Ho and Ti Co-Substitution Tailored Structural Phase Transition and Enhanced Magnetic Properties of BiFeO3 Thin Films.

Abstract

The polycrystalline thin films of BiFeO3 (BFO) and Bi0.90Ho0.10Fe1–xTixO (x = 0, 0.025, 0.05, 0.10, 0.15, and 0.20) were successfully synthesized by the simple sol–gel method. X-ray diffraction and Raman spectra revealed the substitution of Bi and Fe by Ho and Ti, respectively, and correspondingly a structural phase transition from the rhombohedral phase to orthorhombic phase.

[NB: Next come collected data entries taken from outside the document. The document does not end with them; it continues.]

Computed values

Mo₈Si₁₅P (#99) | r2SCAN | bulk modulus 217 GPa
FeNiP (#129) | r2SCAN | bulk modulus 161 GPa
EuMg₂Au₄ (#139) | r2SCAN | bulk modulus 85 GPa
TiSi₇C₈ (#216) | r²SCAN+rVV10 | bulk modulus 218 GPa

Bi₂AsS (space group R3̄m, No. 166) by HSE (remark: doubtful: it includes the strain energy of another functional's geometry) => ΔE_f 0.00 eV atom⁻¹
MgZr₂Pt₉ (space group P4/mmm, No. 123), biaxially strained by +1% in the (110) plane by PET-MAD-S 1.6 (machine-learned potential) => energy difference ΔE with respect to the unstrained lattice 2.766 meV/atom, avg. in-plane stress (+ = tension) 2.748 GPa
Cd3Zn2S4Se (space group Imm2) by GGA-PBEsol => ΔE_f -0.48 eV atom⁻¹
Mn₂PtPdNi₂ (space group P4/mmm, No. 123), under 2 GPa by PBEsol+SOC => calculated energy gap 0.00 eV
MgHfN₂ (space group P3m1, No. 156) by r2SCAN+D3(BJ)-ATM => calculated energy gap 2.81 eV
CuCoRhF6 (space group P312), spins parallel by r²SCAN => total magnetic moment per atom 0.33 Bohr magnetons per atom
HfZrPdS₆ (space group P1, No. 1), biaxially strained by -1% in the (010) plane by r2SCAN+D3(BJ) => conduction-band effective mass 0.56 mₑ
ordered Cs₁.₅Rb₀.₅Se (space group P4̄m2, No. 115) by HSE => density ρ 3.642 g/cm3, average distance from each atom to its closest neighbor 3.613 Å, length of lattice vector a 5.916 Å, cell length c 8.365 Å, ⟨d_NN⟩ (Se site, 8-fold coordination) 3.623 Å
CdMn₂Rh₃ (space group P4/mmm, No. 123) by r²SCAN => calculated energy gap 0.00 eV
C₆H₄BrNO₃ (space group P2₁/c, No. 14), under 3 GPa by HSE06+D3 => cell volume per atom 10.4 Å³ per atom; vs expt.: C6H4BrNO3 (P21/c) at ambient pressure: volume 12.58 Å³/atom (293 K, diffraction)
W3ZrS6Te2 (space group Imm2), +1% uniaxial strain along [001] by r2SCAN+rVV10 => density of states within about 0.4 eV of the Fermi energy 0.366 states/eV per atom
La₂OsRu₂Ni (space group C2/m, No. 12) by MACE-MPA-0 (machine-learned potential) => cell volume per atom 18.6 Å³ per atom
Co₂IrAl₄ (space group R3̄m, No. 166), using the Co₂NiAl₄ cell parameters by r²SCAN => density of states within about 0.2 eV of the Fermi energy 0.543 states/eV per atom, Hill shear modulus 112.4 GPa, aggregate Young's modulus Y (VRH) 285.9 GPa, C11 386.8 GPa, C12 141.1 GPa, C13 118.5 GPa
YCuAlGa (space group Cmc2₁, No. 36) by r²SCAN => cell volume per atom 17.7 Å³ per atom
TiAlS3 (space group Pnma) by SevenNet-0 (machine-learned potential) => lowest optical phonon frequency at Γ (imaginary shown as negative) -62.80 1/cm
PdAuAg2 (space group P-3m1) by r²SCAN (remark: doubtful: two programs disagree under PBEsol) => density ρ 10.74 g/cm3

Computed values

crystal & space group & case & method & remark & work function [eV] \\
\hline
Ba$_{2}$IrO$_{4}$ (1 0 0) & I4/mmm & slab thickness = 4.0 Å & HSE03 & doubtful & 2.99 \\
BaRu2O6 & Pbam & (100) surface, 12.0 Å film & PBEsol & - & 4.63 \\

{"compound": "Se4 V1 W1", "system": "isolated sheet", "method": "r²SCAN+rVV10", "density of electronic states g(E) within roughly 0.2 eV on either side of the Fermi level [states/eV per atom]": 0.333, "spin polarization near the Fermi level [%]": -28.84, "highest spin magnetic moment among all atomic sites [Bohr magnetons]": 0.949}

sinoite (disilicon dinitride oxide), nitrogen–hydrogen defect pair (N_{O}–H_{i}), charge -1, spin 1/2, about Cs symmetry, nucleus: H with 1 N at 1.03 Å, part of the defect, 2.42 Å from the atom with the most spin by HSE06 (remark: this charge is never the stable one) -> ¹H Fermi contact coupling 153 MHz, axial component b of the ¹H hyperfine tensor (with A∥ = a + 2b) 1.01 MHz, spin density integrated over the atom's Voronoi cell 0.085 electrons, local s-channel spin population (PAW-sphere projection) 0.037 electrons, site-projected net spin of p character (PAW sphere) -0.002 electrons
alpha-alumina (R-3c), carbon–hydrogen defect pair (C_{O}–H_{i}), charge 0, spin 1/2, about C1 symmetry, nucleus: H with 1 C at 1.09 Å and 1 Al at 1.86 Å, part of the defect, 1.09 Å from the atom with the most spin by HSE06 -> ¹H Fermi contact coupling -23.1 MHz, axial component b of the ¹H hyperfine tensor (with A∥ = a + 2b) -17.6 MHz, spin density integrated over the atom's Voronoi cell 0.065 electrons, local s-channel spin population (PAW-sphere projection) -0.005 electrons, site-projected net spin of p character (PAW sphere) 0.006 electrons
beta-silicon nitride (P63/m), boron–hydrogen defect pair (B_{Si}–H_{i}), charge -1, spin 1/2, about C1 symmetry, nucleus: H with 3 N at 2.35 to 2.50 Å and 2 Si at 2.57 to 2.63 Å, part of the defect and with the most spin by DD-PBE0 on HSE06 geometries (remark: this charge is never the stable one) -> ¹H Fermi contact coupling 1355 MHz, axial component b of the ¹H hyperfine tensor (with A∥ = a + 2b) -1.24 MHz, spin density integrated over the atom's Voronoi cell 0.798 electrons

DFT results

1. Ni₂NdGe₂ in I4/mmm, no. 139: r2SCAN imaginary part of the interband dielectric function at 3 eV 9.5, imaginary part of the interband dielectric function at 5 eV 10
## GaMe3 adsorbed on amorphous SiO2 with 4.1 Si-CH3 per nm², not dissociated, surface concentration 0.69E14 cm-2
r2SCAN+rVV10 results
remark: one small patch, and a learned potential made the glass; at best metastable, as a reacted form is lower in r2SCAN+rVV10
shortest bond from adsorbate Ga to surface O: 2.44 Å
largest adsorption-induced change in Ga-C bond length: 0.017 Å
Simulation summary

Crystal & Symmetry & Functional & Computed energy band gap [eV] \\
\hline
Li$_2$CdZnF$_6$ & R3, no. 146 & DFT (r2SCAN) & 4.68 \\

The field-emission scanning electron microscopy and transmission electron microscopy images indicated that the average size of the particles was decreased and the surface homogeneous agglomeration was enhanced with the increased concentration of Ti to x = 0.05. The X-ray photoelectron spectroscopy measurements illustrated that Fe3+ and O2– ions tended to increase with the Ti concentration increase, which accounted for the enhanced super-exchange interaction between Fe3+ and O2–. Because of the reduced concentration of oxygen vacancies, Ho and Ti ions with a smaller ionic radius and denser surface structure, the Ho and Ti co-substituted films with an appropriate concentration of Ti (x = 0.05) showed an optimal saturation magnetization (Ms) of 44.23 emu/cm3 and remanent magnetization (Mr) of 4.62 emu/cm3, which were approximately 1.8 times and 1.9 times than that of the pure BFO, respectively. This work opened up an effective way to modulate the structure and properties of BFO-based materials.